Not only will websites be unblocked in the Shanghai Free-trade Zone, but those in charge of the Zone will be welcoming bids from foreign telecommunications companies. These telcos can bid for ISP licenses to provide services within the Zone. The decision to allow foreign competition was endorsed by Premier Li Keqiang and other high ranking officials. The Premier is keen to begin developing the area as a stepping stone towards other bigger financial and economic reforms. State-owned China Mobile, China Unicom and China Telecom are expected to be the first to provide Internet services in the area, and accept that they may face competition from foreign telcos.

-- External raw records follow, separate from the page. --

First-principles data

According to PBEsol+U, YFeO<sub>3</sub> (Pm-3m, #221) has a N(E) within ~0.2 eV of E<sub>F</sub> of 0.157 states/eV per atom, a spin polarization near the Fermi level of 0.01 % and a maximum spin magnetic moment on a single atom of 4.319 Bohr magnetons.
At the PBE level, Sc<sub>2</sub>InGaO<sub>6</sub> (R3, #146) (uniaxially strained by -2% along [0001]) shows an electron band mass of 0.39 m0.
At the r2SCAN level, HfMoN<sub>2</sub> (P-3m1, #164) (+0.8% isotropic strain within the (11-20) plane) shows a lattice parameter a of 2.972 Å, a unit cell dimension c of 5.798 Å, a crystallographic density D<sub>x</sub> of 11.40 g/cm^3, a mean nearest-neighbour (NN) spacing of 2.237 Å, a shortest Hf–neighbor distance in the first coordination shell of 2.249 Å and a maximum distance from Hf to its first-shell neighbors of 2.252 Å.
At the PET-OMAD-S (machine-learned potential) level, Ge<sub>2</sub>Si<sub>4</sub>C (Cm, #8) (-1% isotropic strain within the (010) plane) shows an elastic strain energy of 2.241 meV per atom and an average in-plane stress (tensile positive) of -2.111 GPa.
At the PBE level, κ-Fe3AlC (Pm-3m) (+0.75% uniaxial strain along [001]) shows a net spin moment of 0.6 μ_B/atom.
According to TPSS, Pb<sub>2</sub>ZrSnO<sub>6</sub> (P4/mmm, #123) (under 4 GPa pressure) has a calculated E<sub>g</sub>^dir of 2.498 eV.
According to PBE, NaZnCO<sub>3</sub>F (P-6m2, #187) (remark: doubtful) has a hole effective mass (harmonic mean over directions) of 2.442 m0.
According to PBE, AlTaO4 (C2/m) (+3% uniaxial strain along [010]) has a maximum distance from Al to its first-shell neighbors of 2.009 Å and an average transverse strain of -0.717 %.
According to PBE+D3(BJ), a sheet of GaTeCl has a calculated E<sub>gap</sub> of 2.3 eV.
At the HSE06@PBE level, Na<sub>2</sub>LiF<sub>3</sub> (P-3m1, #164) (-2% isotropic strain within the (0001) plane) shows a calculated E<sub>g</sub>^dir of 8.884 eV.
At the PBEsol level, SiO<sub>2</sub> (Ima2, #46) (+2.25% isotropic strain within the (100) plane) (remark: doubtful) shows a hole effective mass (harmonic mean over directions) of 3.673 m0.
According to PBEsol, BaSi (Cmcm, #63) (under 1 GPa pressure) has an atomic volume of 30 Å3/atom. Experiment gives BaSi (Cmcm) at ambient pressure a volume of 30.97 Å³/atom (diffraction).
According to HSE06@PBE, BaBr2 (P-62m) (on the lattice of BaCl2) has a calculated E<sub>gap</sub> of 4.6 eV.
At the PBE level, tetragonal CaTiO<sub>3</sub> (I4/mcm, #140) (uniaxially strained by +2.25% along [100]) shows an atomic volume of 12 Å3/atom. In the lab, unstrained CaTiO3 (I4/mcm) shows a volume of 11.76 Å³/atom (298 K, diffraction).
At the PET-OMat-S (machine-learned potential) level, Cd<sub>2</sub>HgTe<sub>3</sub> (I-4m2, #119) shows an atomic volume of 37 Å3/atom.
According to r2SCAN, hcp Li ([11-20]–[1-100] shear strain: +5.4%) has a minimum optical phonon frequency ω<sub>min</sub> at the Γ point (imaginary modes negative) of 105.4 1/cm.
At the PBEsol level, TiWO<sub>5</sub> (Pmn2<sub>1</sub>, #31) ([100]–[001] shear strain: +3.6%) shows a mean nearest-neighbour (NN) spacing of 1.806 Å, a shortest Ti–neighbor distance in the first coordination shell of 1.698 Å and a maximum distance from Ti to its first-shell neighbors of 1.698 Å.
According to LDA, an ultrathin sheet of GeBi<sub>2</sub>SeTe<sub>3</sub> has a calculated E<sub>gap</sub> of 0.8 eV.
At the PBEsol level, B2 MgLu (Pm-3m) shows a N(E) within ~0.2 eV of E<sub>F</sub> of 1.119 states/eV per atom, an avg. Fermi velocity v<sub>F</sub> of 3.592 10⁵ m/s, a direction-averaged ω<sub>p</sub> of 4.671 eV and a ρ × λ (directional average) of 10.14 10⁻¹⁶ Ω m².
According to MACE-MPA-0 (machine-learned potential), MgAl (R-3m, #166) has an elastic tensor component C<sub>44</sub> of 27.84 GPa, a Poisson's ratio (Voigt–Reuss–Hill average) of 0.307, an isotropic aggregate V<sub>P</sub> of 6.300 km/s, a polycrystalline transverse sound velocity of 3.321 km/s and a Debye temperature from elastic constants of 410.4 K.
According to PBEsol, an ultrathin sheet of TaSe<sub>2</sub> (cell parameters taken from TaS<sub>2</sub>) has an E<sub>vac</sub> − E<sub>F</sub> of 4.8 eV.
At the rev-vdW-DF2 level, Ru<sub>3</sub>Ni (Pmmm, #47) (under 7.5 GPa pressure) shows a calculated E<sub>gap</sub> of 0.0 eV.
According to PBE, Hf<sub>2</sub>MoN<sub>3</sub> (P-3m1, #164) has a crystallographic density D<sub>x</sub> of 12.25 g/cm^3, a mean nearest-neighbour (NN) spacing of 2.220 Å, a lattice parameter a of 3.197 Å, a unit cell dimension c of 7.579 Å and a ⟨d<sub>NN</sub>⟩ (Mo site, 6-fold coordination) of 2.227 Å.
At the PBE level, ordered Ga<sub>0.5</sub>Al<sub>0.5</sub>As (P3m1, #156) shows a B<sub>0</sub> of 64 GPa.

Though new foreign ISPs will not be able to provide free Internet access outside of the Zone, many mainland residents hope that they will soon be able to enjoy unhindered Internet access as the Zone proves an ability to boost the economy. Internet access in China is blocked due to government fears that access to content will trigger political and social rebellion. Many currently use VPN services to access blocked website content and other applications and services that allow them to function properly in their jobs. For more information on these services, please read our VPN provider reviews. Analysts predict that the need for VPNs may continue for many more years despite the milestone achieved through the creation of the Shanghai Free-trade Zone. The government is just not ready to allow free Internet access to average Chinese Internet users.

One government source aware of the plans for the Shanghai Free-trade Zone commented that creating a comfortable Internet environment was key to attracting foreign investment. The comfort of these foreign company workers, he said, rested in free access to the news, social media, and other websites that they are accustomed to using. Living within the Zone, they will naturally compare how at home they feel versus the situation in the rest of China. The unblocking of websites in this special Zone is still a very sensitive political issue, however, and thus the government sources who provided information about China’s plans refused to be named.

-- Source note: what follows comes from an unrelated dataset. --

First-principles data

ωB97M-V//ωB97X-D3(BJ) predicts that the fragmentation of gaseous BF(OH)2 into BF(OH) and OH⁻ upon electron capture (remark: not checked against measurements) has a thermochemical threshold energy at 0 K of 4.68 eV.
ωB97M-V/SMD//B3LYP-D4 gives the second transition state in the aqueous cleavage of the Sn-O bond of Sn(OH)3-OSn(OH)3 (a cluster model of SnO2) by HF (4 further explicit waters, etchant at 1 mol/L, a path on which the metal first binds the new group; at this point: Sn-O breaks) a Sn-O Wiberg bond order (bond to the leaving group) of 0.05, an intrinsic atomic orbital charge on the central Sn of 2.00 e and an intrinsic atomic orbital charge on the leaving O of -0.93 e.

By attracting more foreign investment, the country hopes to also liberalize foreign exchange and the interest rate system. This will in turn make capital flow much easier. The banning of sites like Facebook and Twitter was closely linked to political movements, but the government has so far made no comment on how fears of recurring protests will be managed within the Zone. Reports have come out, however, that Beijing still worries about the impact of new media on social stability.

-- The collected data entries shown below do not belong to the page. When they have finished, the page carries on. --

Computed values

[r2SCAN+U] Cu3Cr4(PO4)6 (P-1): stiffness matrix element C24 = 12.1 GPa, stiffness matrix element C25 = -0.6 GPa, stiffness matrix element C26 = -13.7 GPa, stiffness matrix element C34 = -7.7 GPa, stiffness matrix element C35 = -14.2 GPa, stiffness matrix element C36 = 9.8 GPa
[DFT (r2SCAN)] LaMg7Ag5 (Imm2): stiffness matrix element C44 = 16.1 GPa, stiffness matrix element C55 = 13.9 GPa, stiffness matrix element C66 = 19.0 GPa
[DFT (r2SCAN)] YPdAu4 (R3m): stiffness matrix element C11 = 194 GPa, stiffness matrix element C12 = 119 GPa, stiffness matrix element C13 = 101 GPa, stiffness matrix element C33 = 180 GPa, stiffness matrix element C44 = 31.9 GPa, stiffness matrix element C14 = 18.4 GPa
[DFT (r2SCAN)] CaNi2Si (P6_3/mmc): stiffness matrix element C11 = 217 GPa, stiffness matrix element C12 = 83.4 GPa, stiffness matrix element C13 = 30.6 GPa, stiffness matrix element C33 = 125 GPa, stiffness matrix element C44 = 22.1 GPa
[DFT (r2SCAN)] γ-BaP2O6: stiffness matrix element C11 = 74.8 GPa, stiffness matrix element C12 = 49.9 GPa, stiffness matrix element C13 = 30.6 GPa, stiffness matrix element C22 = 107 GPa, stiffness matrix element C23 = 50.2 GPa, stiffness matrix element C33 = 105 GPa
[DFT (r2SCAN)] Sc2AlSi2 (P4/mbm): stiffness matrix element C11 = 194 GPa, stiffness matrix element C12 = 72.9 GPa, stiffness matrix element C13 = 62.7 GPa, stiffness matrix element C33 = 185 GPa, stiffness matrix element C44 = 103 GPa, stiffness matrix element C66 = 82.2 GPa
[DFT (r2SCAN)] CaTi2Ga4 (I4/mmm): stiffness matrix element C11 = 159 GPa, stiffness matrix element C12 = 59.9 GPa, stiffness matrix element C13 = 60.5 GPa, stiffness matrix element C33 = 123 GPa, stiffness matrix element C44 = 50.6 GPa, stiffness matrix element C66 = 83.3 GPa
[DFT (r2SCAN)] Yb2Ge (Pnma): stiffness matrix element C11 = 41.0 GPa, stiffness matrix element C12 = 36.8 GPa, stiffness matrix element C13 = 30.7 GPa, stiffness matrix element C22 = 75.4 GPa, stiffness matrix element C23 = 37.8 GPa, stiffness matrix element C33 = 89.3 GPa
[DFT (r2SCAN)] PtCu6Zn2 (C2/m): stiffness matrix element C11 = 227 GPa, stiffness matrix element C12 = 144 GPa, stiffness matrix element C13 = 110 GPa, stiffness matrix element C22 = 203 GPa, stiffness matrix element C23 = 137 GPa, stiffness matrix element C33 = 240 GPa
[r2SCAN+rVV10] TlIn5S6 (P2_1/m): stiffness matrix element C11 = 80.5 GPa, stiffness matrix element C12 = 29.9 GPa, stiffness matrix element C13 = 27.0 GPa, stiffness matrix element C22 = 87.3 GPa, stiffness matrix element C23 = 24.9 GPa, stiffness matrix element C33 = 52.9 GPa
[r2SCAN+rVV10] C28H18Cl6 (P-1): stiffness matrix element C44 = 6.4 GPa, stiffness matrix element C55 = 6.3 GPa, stiffness matrix element C66 = 7.9 GPa, stiffness matrix element C14 = 1.1 GPa, stiffness matrix element C15 = 3.8 GPa, stiffness matrix element C16 = 5.3 GPa
[r2SCAN+U+rVV10] Cr2XeF10 (P-1): stiffness matrix element C11 = 32.0 GPa, stiffness matrix element C12 = 11.1 GPa, stiffness matrix element C13 = 18.8 GPa, stiffness matrix element C22 = 47.7 GPa, stiffness matrix element C23 = 16.1 GPa, stiffness matrix element C33 = 53.4 GPa
[DFT (r2SCAN)] Ca2Pd5Zn4 (Fmmm): stiffness matrix element C11 = 151 GPa, stiffness matrix element C12 = 52.0 GPa, stiffness matrix element C13 = 77.1 GPa, stiffness matrix element C22 = 112 GPa, stiffness matrix element C23 = 70.6 GPa, stiffness matrix element C33 = 150 GPa
[DFT (r2SCAN)] NbPt3 (Pmmn): stiffness matrix element C44 = 109 GPa, stiffness matrix element C55 = 80.8 GPa, stiffness matrix element C66 = 44.0 GPa
[DFT (r2SCAN)] MnCoB2 (P2_1/m): stiffness matrix element C44 = 189 GPa, stiffness matrix element C55 = 130 GPa, stiffness matrix element C66 = 205 GPa, stiffness matrix element C15 = 17.5 GPa, stiffness matrix element C25 = 2.5 GPa, stiffness matrix element C35 = 24.4 GPa
[r2SCAN+U] Y2ZnMnO6 (P2_1/c): stiffness matrix element C11 = 289 GPa, stiffness matrix element C12 = 140 GPa, stiffness matrix element C13 = 131 GPa, stiffness matrix element C22 = 294 GPa, stiffness matrix element C23 = 152 GPa, stiffness matrix element C33 = 275 GPa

Major Internet companies like Google and Facebook have long lobbied to lift the bans controlled by the Golden Shield project of the Ministry of Public Security. Domestic political pressure has hindered past attempts to open China to foreign telecommunications companies. The new free-trade zone is being established in part to create a new avenue for foreign investment despite political censorship. Industry regulators oppose the Zone, but the Premier continues to support the plan, following Deng Xiaoping’s footsteps in the opening of the Shenzhen special economic zones 30 years ago.